*** Text for analysis ***

The self-styled Donetsk People’s Republic has attracted a strange mixture of idealists, opportunists, plotters and dreamers to its pro-Russian cause. None is stranger than the leaders of the vegetarian Svarog battalion.

Taking their name from a Slavic pagan god, and their ideology from Slavic and western mystics, neo-pagans, revolutionaries and racial theorists, they believe that white people are the pinnacle of evolution, that Hitler found the true Aryans in Ukraine, and that Russian Slavs (Jesus Christ among them) once ruled the world and will do so again; as soon, perhaps, as 2017. Aids, ebola, Ukraine and, oddly, even Hitler, are all dismissed as a “commercial Jewish project”.

Five years ago, their main aim was to revive the impoverished Petrovsky district in Donetsk, where most of the population of 80,000 worked in the mines or were unemployed. Vargan, 41, a father of four, said that he had fought police, priests and doctors as he tackled everything from fracking to abandoned buildings and corruption

“Our land is being attacked, our homes are being destroyed, and peaceful citizens are being killed. So we have full, cosmic rights to take up weapons,” he said. “The Russians have never been attackers, they have always been defenders. Russians are victorious liberators from rotten parasites and fascists and other scum.”

*** End of Text for analysis ***

▸ Work request 1:
Answer these questions from the article on the Svarog battalion.
(a) What does the battalion take its name from?
(b) How many people lived in the Petrovsky district?
(c) How old is Vargan?
▸ Work request 2:
In the article on the Svarog battalion, why does the person quoted in the last paragraph claim a right to take up weapons? Answer in one to three sentences.

*** Exercise data ***

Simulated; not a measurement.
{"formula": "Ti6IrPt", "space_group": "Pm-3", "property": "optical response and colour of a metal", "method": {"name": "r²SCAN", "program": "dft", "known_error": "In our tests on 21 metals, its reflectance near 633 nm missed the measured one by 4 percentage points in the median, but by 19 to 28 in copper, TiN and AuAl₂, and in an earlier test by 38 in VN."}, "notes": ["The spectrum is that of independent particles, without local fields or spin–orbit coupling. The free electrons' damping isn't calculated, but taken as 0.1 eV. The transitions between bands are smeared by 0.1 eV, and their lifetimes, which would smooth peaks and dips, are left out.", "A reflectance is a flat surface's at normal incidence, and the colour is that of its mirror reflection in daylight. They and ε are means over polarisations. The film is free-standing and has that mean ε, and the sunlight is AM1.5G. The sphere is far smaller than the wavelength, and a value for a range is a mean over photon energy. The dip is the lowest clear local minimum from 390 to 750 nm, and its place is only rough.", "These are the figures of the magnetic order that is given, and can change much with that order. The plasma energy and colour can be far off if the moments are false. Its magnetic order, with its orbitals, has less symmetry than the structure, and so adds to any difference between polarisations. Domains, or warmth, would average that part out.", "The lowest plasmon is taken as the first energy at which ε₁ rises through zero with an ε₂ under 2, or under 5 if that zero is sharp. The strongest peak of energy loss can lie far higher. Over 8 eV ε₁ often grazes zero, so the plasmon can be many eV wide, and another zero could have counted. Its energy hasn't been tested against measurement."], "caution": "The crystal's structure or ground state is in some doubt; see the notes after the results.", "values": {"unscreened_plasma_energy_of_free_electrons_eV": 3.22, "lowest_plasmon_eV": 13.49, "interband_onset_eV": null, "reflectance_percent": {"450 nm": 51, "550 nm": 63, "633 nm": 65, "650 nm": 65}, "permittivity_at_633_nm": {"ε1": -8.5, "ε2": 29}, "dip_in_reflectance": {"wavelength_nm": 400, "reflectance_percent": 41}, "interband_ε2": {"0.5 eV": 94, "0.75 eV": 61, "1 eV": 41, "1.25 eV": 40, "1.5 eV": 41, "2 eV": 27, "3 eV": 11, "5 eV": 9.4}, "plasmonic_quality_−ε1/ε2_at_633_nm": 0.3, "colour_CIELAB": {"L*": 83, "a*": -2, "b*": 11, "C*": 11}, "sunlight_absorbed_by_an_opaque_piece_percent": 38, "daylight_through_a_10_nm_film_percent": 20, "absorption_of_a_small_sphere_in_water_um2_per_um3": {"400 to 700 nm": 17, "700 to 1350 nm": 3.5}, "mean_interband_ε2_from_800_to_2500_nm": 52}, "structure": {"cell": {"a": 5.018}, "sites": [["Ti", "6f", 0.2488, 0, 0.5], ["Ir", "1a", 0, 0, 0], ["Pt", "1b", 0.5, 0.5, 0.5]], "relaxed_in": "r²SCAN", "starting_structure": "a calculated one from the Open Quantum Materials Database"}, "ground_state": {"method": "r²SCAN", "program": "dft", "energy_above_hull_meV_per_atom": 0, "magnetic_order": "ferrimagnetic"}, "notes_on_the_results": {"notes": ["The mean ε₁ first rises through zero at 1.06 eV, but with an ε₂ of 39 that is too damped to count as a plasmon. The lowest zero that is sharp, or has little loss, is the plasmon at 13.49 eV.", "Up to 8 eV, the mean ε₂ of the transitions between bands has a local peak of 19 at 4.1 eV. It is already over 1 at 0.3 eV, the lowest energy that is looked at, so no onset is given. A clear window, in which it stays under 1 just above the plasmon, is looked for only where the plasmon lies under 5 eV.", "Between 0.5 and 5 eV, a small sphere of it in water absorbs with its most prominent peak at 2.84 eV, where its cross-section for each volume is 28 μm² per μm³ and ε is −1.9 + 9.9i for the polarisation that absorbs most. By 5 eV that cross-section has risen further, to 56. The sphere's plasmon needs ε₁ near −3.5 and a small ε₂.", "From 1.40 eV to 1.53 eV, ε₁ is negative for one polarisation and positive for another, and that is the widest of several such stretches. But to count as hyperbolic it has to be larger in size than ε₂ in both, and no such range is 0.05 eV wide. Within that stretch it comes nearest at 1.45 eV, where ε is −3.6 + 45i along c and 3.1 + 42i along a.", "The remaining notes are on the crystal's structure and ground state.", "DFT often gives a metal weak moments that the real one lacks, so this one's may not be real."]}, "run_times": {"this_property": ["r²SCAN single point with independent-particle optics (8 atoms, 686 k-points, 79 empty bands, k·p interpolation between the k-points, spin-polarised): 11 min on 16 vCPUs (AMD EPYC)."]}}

*** End of Exercise data ***

▸ Written answer 1:
(a) A Slavic pagan god.
(b) 80,000.
(c) 41.

▸ Written answer 2:
He claims "full, cosmic rights" to take up weapons because their land is being attacked, their homes are being destroyed, and peaceful citizens are being killed.